Segment Start: SUPPLIED TEXT

Trying to tackle the PPU and timing

Discuss emulation of the Nintendo Entertainment System and Famicom.

Moderator: Moderators

Post Reply
NewDietCoke248903
Posts: 7
Joined: Sun Apr 26, 2015 8:16 am

Trying to tackle the PPU and timing

Post by NewDietCoke248903 » Sun Apr 26, 2015 8:24 am

I'm writing an NES emulator and I've completed the CPU with cycle timing.

I'm now working on the PPU but having an issue trying to grasp how to actually do timing/drawing.

The CPU and the PPU have fixed frequencies. The frequency to on the CPU makes sense to me... The CPU executes instructions in memory, each having their own cycle counts.
The PPU, on the other hand, doesn't actually execute any instructions, yet it still has a clock rate. From the emulators perspective, I'm having difficulty trying to figure out what to do with the clock rate of the PPU, and tying that into drawing pixels on the screen.

My code is like this:

Code: Select all

while (1)
{
    int cpu_cycles = execute_next_cpu_instruction();
    wait_until_cpu_cycles_elapse(cpu_cycles);
}
But I dont understand where the PPU clock should tie into this. Am I approaching this wrong?

If anyone has any advice or articles that they can point me to, I'd greatly appreciate it. Thanks.

User avatar
tokumaru
Posts: 11991
Joined: Sat Feb 12, 2005 9:43 pm
Location: Rio de Janeiro - Brazil

Re: Trying to tackle the PPU and timing

Post by tokumaru » Sun Apr 26, 2015 8:32 am

1 PPU cycle is 1 pixel. The PPU doesn't read instructions from memory, but it certainly follows an internal sequence of pre-programmed tasks. This page describes what the PPU does on each cycle.

Segment End: SUPPLIED TEXT

▸ **WORK ORDER**:
According to the forum thread on PPU timing, how many pixels does one PPU cycle correspond to?

Segment Start: DATASET EXCERPT

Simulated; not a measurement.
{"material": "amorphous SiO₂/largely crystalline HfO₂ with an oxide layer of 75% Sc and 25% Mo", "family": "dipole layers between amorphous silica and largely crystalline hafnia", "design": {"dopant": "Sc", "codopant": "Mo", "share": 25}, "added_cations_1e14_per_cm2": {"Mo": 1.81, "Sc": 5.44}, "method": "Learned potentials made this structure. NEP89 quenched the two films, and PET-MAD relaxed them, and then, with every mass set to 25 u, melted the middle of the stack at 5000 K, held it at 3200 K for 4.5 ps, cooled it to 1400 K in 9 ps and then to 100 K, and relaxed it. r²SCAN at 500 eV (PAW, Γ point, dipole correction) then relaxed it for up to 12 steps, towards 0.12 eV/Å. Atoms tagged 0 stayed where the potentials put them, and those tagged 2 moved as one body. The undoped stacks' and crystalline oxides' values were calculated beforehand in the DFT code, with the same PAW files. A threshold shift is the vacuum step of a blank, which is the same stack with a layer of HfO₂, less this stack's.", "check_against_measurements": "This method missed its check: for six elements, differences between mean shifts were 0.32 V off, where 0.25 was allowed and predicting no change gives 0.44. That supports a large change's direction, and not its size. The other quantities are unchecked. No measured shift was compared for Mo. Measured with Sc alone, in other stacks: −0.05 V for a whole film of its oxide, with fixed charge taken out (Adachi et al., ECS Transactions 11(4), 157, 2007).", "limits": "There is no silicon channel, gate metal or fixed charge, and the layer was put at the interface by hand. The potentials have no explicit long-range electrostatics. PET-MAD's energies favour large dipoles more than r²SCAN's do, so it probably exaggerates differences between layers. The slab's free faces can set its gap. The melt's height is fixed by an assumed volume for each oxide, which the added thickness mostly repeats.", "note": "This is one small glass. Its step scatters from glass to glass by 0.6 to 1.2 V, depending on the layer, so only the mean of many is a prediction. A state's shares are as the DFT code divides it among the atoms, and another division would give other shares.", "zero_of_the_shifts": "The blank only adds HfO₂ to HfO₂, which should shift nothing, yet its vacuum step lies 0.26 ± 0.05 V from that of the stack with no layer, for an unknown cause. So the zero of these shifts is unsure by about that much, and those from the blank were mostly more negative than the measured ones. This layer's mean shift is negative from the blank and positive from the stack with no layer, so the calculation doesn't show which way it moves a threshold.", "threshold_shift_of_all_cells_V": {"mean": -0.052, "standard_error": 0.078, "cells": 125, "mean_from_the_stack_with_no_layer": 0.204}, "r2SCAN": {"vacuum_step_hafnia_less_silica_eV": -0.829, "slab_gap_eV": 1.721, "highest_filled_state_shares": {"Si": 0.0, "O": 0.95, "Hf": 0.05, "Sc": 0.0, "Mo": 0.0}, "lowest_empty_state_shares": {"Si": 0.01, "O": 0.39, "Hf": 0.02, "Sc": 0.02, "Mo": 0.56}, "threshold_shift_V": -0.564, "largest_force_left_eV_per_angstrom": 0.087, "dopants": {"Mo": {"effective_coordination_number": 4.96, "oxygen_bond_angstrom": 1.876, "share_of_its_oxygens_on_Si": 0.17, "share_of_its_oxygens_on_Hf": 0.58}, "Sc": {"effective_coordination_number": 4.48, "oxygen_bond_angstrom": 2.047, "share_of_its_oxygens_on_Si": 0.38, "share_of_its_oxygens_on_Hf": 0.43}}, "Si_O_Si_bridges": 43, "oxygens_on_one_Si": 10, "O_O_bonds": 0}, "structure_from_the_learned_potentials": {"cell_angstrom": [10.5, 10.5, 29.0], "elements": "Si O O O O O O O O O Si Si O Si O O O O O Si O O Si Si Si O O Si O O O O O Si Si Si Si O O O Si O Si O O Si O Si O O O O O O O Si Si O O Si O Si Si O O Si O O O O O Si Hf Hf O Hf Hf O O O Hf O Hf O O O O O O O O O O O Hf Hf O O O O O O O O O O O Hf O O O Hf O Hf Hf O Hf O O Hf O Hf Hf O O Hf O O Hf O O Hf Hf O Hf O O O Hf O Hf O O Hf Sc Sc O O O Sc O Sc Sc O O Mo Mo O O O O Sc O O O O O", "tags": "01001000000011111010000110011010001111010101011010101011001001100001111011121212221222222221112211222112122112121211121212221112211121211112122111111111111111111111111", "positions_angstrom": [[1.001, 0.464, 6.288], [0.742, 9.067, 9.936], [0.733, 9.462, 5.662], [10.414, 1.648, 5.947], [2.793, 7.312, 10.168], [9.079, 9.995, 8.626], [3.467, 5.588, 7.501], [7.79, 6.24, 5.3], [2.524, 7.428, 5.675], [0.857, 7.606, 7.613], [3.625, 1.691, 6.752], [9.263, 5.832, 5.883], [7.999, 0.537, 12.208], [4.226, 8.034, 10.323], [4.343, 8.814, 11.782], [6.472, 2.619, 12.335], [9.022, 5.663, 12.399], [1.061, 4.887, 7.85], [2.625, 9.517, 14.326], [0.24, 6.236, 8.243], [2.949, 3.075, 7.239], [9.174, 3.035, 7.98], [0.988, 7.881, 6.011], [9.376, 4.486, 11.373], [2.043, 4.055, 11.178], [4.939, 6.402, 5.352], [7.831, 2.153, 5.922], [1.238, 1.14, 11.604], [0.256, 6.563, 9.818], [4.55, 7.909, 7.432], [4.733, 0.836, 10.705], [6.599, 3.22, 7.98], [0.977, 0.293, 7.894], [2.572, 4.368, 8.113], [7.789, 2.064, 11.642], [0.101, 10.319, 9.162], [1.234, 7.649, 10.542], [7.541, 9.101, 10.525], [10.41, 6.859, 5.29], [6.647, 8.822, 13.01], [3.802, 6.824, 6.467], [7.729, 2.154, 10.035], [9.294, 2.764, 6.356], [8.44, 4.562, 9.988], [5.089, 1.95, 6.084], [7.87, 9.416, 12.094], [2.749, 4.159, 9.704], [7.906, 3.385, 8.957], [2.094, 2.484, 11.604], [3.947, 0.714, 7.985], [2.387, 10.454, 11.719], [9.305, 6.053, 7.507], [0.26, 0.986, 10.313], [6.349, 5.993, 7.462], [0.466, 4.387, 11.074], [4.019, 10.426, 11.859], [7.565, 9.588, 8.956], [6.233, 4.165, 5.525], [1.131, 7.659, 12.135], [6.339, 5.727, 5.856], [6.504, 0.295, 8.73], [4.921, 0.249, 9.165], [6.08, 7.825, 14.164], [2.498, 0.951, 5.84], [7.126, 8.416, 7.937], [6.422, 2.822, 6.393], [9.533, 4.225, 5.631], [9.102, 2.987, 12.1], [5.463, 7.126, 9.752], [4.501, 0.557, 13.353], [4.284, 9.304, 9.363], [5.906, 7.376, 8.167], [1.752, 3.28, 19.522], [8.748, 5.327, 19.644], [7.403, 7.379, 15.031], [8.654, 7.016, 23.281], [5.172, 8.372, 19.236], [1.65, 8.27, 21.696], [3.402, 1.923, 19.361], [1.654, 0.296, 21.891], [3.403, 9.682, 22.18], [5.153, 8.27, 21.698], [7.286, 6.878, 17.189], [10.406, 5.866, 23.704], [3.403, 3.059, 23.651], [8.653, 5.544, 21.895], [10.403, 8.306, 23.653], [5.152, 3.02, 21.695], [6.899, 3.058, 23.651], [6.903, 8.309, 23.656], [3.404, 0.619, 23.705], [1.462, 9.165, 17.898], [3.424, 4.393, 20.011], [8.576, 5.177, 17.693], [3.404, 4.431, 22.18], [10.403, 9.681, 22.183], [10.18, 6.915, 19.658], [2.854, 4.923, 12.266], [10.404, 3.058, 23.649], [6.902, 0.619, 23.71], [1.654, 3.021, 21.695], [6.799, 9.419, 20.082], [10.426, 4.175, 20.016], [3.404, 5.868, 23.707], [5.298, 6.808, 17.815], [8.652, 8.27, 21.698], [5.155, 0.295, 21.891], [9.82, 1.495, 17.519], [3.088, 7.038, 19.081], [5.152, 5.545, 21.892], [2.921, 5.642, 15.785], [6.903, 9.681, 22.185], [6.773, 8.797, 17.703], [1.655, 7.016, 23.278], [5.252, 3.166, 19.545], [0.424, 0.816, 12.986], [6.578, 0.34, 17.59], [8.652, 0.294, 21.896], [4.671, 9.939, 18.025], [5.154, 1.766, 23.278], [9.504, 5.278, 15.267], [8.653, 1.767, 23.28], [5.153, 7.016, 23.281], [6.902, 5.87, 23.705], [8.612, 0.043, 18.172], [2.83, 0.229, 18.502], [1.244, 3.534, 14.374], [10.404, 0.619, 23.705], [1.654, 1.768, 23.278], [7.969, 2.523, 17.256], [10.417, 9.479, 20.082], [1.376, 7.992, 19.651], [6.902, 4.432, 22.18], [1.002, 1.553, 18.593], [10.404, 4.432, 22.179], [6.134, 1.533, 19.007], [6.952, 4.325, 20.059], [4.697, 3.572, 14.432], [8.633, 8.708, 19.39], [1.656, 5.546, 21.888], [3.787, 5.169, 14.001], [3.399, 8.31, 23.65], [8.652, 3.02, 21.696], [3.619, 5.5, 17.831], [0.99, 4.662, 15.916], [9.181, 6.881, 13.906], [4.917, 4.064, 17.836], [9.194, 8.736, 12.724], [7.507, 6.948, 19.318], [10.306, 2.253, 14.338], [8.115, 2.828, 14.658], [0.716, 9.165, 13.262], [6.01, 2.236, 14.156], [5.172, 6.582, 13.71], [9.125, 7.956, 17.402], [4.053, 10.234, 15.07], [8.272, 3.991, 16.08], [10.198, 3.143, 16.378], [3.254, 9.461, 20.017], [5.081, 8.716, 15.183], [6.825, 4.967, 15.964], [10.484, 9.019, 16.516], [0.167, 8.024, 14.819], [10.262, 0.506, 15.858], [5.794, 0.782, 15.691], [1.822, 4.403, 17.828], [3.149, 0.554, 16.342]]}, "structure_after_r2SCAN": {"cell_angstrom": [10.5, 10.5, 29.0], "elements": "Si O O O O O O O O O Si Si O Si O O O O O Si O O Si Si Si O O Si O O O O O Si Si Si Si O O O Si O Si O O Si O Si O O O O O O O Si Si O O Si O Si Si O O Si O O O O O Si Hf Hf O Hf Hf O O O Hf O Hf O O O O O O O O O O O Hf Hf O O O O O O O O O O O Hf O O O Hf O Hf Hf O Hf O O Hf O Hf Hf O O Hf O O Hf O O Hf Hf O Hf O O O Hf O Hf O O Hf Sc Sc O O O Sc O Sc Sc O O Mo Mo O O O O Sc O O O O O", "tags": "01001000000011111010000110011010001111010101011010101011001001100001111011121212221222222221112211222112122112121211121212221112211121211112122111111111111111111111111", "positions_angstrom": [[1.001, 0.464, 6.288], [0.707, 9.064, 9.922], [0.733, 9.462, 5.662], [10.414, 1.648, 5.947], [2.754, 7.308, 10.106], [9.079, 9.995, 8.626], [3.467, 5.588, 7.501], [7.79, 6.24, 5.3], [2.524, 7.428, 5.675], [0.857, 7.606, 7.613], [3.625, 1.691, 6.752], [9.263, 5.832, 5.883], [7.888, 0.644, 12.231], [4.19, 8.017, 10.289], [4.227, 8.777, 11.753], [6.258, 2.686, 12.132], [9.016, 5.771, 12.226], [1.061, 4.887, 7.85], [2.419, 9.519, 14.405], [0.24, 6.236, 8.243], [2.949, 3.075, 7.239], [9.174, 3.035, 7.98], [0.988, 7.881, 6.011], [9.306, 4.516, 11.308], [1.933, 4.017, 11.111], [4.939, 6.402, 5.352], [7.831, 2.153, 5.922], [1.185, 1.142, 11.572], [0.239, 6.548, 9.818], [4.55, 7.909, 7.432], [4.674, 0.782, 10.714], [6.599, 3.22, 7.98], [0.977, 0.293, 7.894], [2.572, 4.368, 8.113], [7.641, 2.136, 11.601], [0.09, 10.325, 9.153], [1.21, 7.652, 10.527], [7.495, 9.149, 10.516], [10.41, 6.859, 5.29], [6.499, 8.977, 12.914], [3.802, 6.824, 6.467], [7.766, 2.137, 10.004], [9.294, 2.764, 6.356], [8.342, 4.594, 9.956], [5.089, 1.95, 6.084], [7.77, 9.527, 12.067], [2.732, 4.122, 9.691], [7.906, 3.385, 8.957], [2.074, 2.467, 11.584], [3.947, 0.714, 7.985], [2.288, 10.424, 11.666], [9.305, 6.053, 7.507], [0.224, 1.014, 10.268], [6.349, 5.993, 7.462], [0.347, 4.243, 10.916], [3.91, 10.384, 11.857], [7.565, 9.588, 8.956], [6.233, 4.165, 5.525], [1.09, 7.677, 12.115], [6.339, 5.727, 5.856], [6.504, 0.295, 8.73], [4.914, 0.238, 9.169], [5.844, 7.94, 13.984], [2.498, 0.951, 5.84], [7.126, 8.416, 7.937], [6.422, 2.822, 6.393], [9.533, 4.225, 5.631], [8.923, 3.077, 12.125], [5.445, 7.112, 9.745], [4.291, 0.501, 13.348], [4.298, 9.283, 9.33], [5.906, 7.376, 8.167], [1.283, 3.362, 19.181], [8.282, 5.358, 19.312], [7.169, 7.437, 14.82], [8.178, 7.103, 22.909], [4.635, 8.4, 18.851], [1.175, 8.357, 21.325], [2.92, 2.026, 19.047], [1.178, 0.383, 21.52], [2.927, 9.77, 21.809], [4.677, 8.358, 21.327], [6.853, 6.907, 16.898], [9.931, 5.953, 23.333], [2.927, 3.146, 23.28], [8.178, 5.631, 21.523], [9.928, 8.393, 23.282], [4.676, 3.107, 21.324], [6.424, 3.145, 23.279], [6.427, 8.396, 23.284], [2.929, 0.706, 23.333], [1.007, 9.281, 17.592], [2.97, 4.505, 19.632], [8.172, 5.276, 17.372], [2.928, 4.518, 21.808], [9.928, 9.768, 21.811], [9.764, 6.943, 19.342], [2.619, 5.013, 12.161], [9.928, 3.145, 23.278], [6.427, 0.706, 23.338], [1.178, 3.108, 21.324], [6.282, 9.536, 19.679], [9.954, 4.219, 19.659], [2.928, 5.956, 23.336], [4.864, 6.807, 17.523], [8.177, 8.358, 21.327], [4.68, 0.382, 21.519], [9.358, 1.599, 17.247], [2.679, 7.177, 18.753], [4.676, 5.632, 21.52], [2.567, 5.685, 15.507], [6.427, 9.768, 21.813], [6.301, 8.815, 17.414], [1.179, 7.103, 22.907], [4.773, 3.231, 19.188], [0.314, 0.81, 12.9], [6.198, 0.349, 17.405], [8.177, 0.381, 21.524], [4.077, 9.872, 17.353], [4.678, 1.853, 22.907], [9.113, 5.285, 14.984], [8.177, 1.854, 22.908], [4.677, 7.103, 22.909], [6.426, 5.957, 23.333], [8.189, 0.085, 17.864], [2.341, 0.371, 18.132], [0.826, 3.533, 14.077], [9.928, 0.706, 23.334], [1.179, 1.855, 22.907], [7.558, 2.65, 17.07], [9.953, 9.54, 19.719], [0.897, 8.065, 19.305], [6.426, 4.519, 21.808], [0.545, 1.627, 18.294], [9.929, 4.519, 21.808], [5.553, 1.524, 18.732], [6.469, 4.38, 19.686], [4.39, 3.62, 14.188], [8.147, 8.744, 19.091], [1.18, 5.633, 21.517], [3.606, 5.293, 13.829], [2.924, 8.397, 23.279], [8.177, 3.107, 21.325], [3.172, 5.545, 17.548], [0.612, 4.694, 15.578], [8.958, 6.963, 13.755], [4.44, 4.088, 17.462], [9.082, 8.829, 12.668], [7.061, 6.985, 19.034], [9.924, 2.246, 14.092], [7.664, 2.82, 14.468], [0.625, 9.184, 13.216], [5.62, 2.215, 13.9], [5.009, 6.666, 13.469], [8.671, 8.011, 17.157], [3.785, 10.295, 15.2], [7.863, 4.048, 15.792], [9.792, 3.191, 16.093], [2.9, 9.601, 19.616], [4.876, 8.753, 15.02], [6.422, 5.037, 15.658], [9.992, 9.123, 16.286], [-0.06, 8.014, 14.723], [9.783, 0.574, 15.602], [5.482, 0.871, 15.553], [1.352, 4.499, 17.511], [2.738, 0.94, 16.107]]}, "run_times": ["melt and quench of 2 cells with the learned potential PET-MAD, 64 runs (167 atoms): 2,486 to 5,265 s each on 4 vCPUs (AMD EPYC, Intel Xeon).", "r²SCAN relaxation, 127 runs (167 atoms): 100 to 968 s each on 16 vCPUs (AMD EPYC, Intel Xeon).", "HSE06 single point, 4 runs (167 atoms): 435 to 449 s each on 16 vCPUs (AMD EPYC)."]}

Segment End: DATASET EXCERPT

▸ **TASK RESPONSE**:
One pixel.